Tree clearing may have killed 180 koalas in Australia in just two years
Tree clearing may have killed as many as 180 koalas in southeast Queensland in the two years after the former state government relaxed vegetation protection laws, according to an analysis by the World Wildlife Fund.
Bulldoze their trees and you kiss the koalas goodbye – they’re forced to look for new homes and are then killed by cars or dogs
The environmental group says a crisis gripping koala populations has its root in a surge in tree clearing given the political green light in both Queensland and New South Wales.
The koala deaths in southeast Queensland, compounding a trend that has wiped out half the koala population statewide in the last two decades, came from the bulldozing of 44 sq km of bushland between mid-2013 and mid-2015, WWF scientist Martin Taylor argues.

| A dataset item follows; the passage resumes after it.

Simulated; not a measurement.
{"formula": "CaAg4Ga", "space_group": "F-43m", "property": "optical response and colour of a metal", "method": {"name": "r²SCAN", "program": "dft", "known_error": "In our tests on 21 metals, its reflectance near 633 nm missed the measured one by 4 percentage points in the median, but by 19 to 28 in copper, TiN and AuAl₂, and in an earlier test by 38 in VN."}, "notes": ["The spectrum is that of independent particles, without local fields or spin–orbit coupling. The free electrons' damping isn't calculated, but taken as 0.1 eV. The transitions between bands are smeared by 0.1 eV, and their lifetimes, which would smooth peaks and dips, are left out.", "A reflectance is a flat surface's at normal incidence, and the colour is that of its mirror reflection in daylight. They and ε are means over polarisations. The film is free-standing and has that mean ε, and the sunlight is AM1.5G. The sphere is far smaller than the wavelength, and a value for a range is a mean over photon energy. The dip is the lowest clear local minimum from 390 to 750 nm, and its place is only rough.", "r²SCAN puts the filled d bands of Ag too high, so any transitions from them begin too low, in a true metal by some tenths of an eV.", "The lowest plasmon is taken as the first energy at which ε₁ rises through zero with an ε₂ under 2, or under 5 if that zero is sharp. The strongest peak of energy loss can lie far higher. Over 8 eV ε₁ often grazes zero, so the plasmon can be many eV wide, and another zero could have counted. Its energy hasn't been tested against measurement."], "structure": {"cell": {"a": 7.814}, "sites": [["Ca", "4a", 0, 0, 0], ["Ag", "16e", 0.6247, 0.6247, 0.6247], ["Ga", "4c", 0.25, 0.25, 0.25]], "relaxed_in": "r²SCAN", "starting_structure": "a calculated one from the Alexandria database"}, "values": {"unscreened_plasma_energy_of_free_electrons_eV": 5.35, "lowest_plasmon_eV": 9.23, "interband_onset_eV": null, "reflectance_percent": {"450 nm": 65, "550 nm": 74, "633 nm": 71, "650 nm": 71}, "permittivity_at_633_nm": {"ε1": -16, "ε2": 22}, "dip_in_reflectance": {"wavelength_nm": 400, "reflectance_percent": 47}, "interband_ε2": {"0.5 eV": 84, "0.75 eV": 17, "1 eV": 22, "1.25 eV": 36, "1.5 eV": 31, "2 eV": 20, "3 eV": 6.3, "5 eV": 2.8}, "plasmonic_quality_−ε1/ε2_at_633_nm": 0.73, "colour_CIELAB": {"L*": 89, "a*": -5, "b*": 7, "C*": 8}, "sunlight_absorbed_by_an_opaque_piece_percent": 30, "daylight_through_a_10_nm_film_percent": 25, "absorption_of_a_small_sphere_in_water_um2_per_um3": {"400 to 700 nm": 22, "700 to 1350 nm": 4.4}, "mean_interband_ε2_from_800_to_2500_nm": 30}, "ground_state": {"method": "r²SCAN", "program": "dft", "energy_above_hull_meV_per_atom": 107, "magnetic_order": "none"}, "notes_on_the_results": {"notes": ["The mean ε₁ first rises through zero at 1.19 eV, but with an ε₂ of 33 that is too damped to count as a plasmon. The lowest zero that is sharp, or has little loss, is the plasmon at 9.23 eV.", "Up to 8 eV, the mean ε₂ of the transitions between bands has local peaks of 37 at 1.4 eV, 9.5 at 3.3 eV and 3.7 at 6.0 eV. It is already over 1 at 0.3 eV, the lowest energy that is looked at, so no onset is given. A clear window, in which it stays under 1 just above the plasmon, is looked for only where the plasmon lies under 5 eV.", "Between 0.5 and 5 eV, a small sphere of it in water absorbs with its most prominent peak at 4.40 eV, where its cross-section for each volume is 150 μm² per μm³ and ε is −2.7 + 2.9i. The sphere's plasmon needs ε₁ near −3.5 and a small ε₂."]}, "run_times": {"this_property": ["r²SCAN single point with independent-particle optics (6 atoms, 8×8×8 k-mesh, 90 bands, k·p interpolation between the k-points): 62 s on 4 vCPUs (Intel Xeon)."]}}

The wave of deaths pushed the iconic animal further towards local extinctions in former strongholds, particularly to Brisbane’s north.
They were followed by an ongoing surge in fatal koala injuries from vehicles and dog attacks that has the RSPCA fearing for their long-term survival in the region.
In NSW, there are also fears of local koala populations being wiped out after total numbers fell by an estimated 26 per cent in the past two decades, according to a separate WWF report by University of Queensland academic Christine Adams-Hosking. The report declared tree clearing, also relaxed by the NSW state government in late 2016 , a major factor.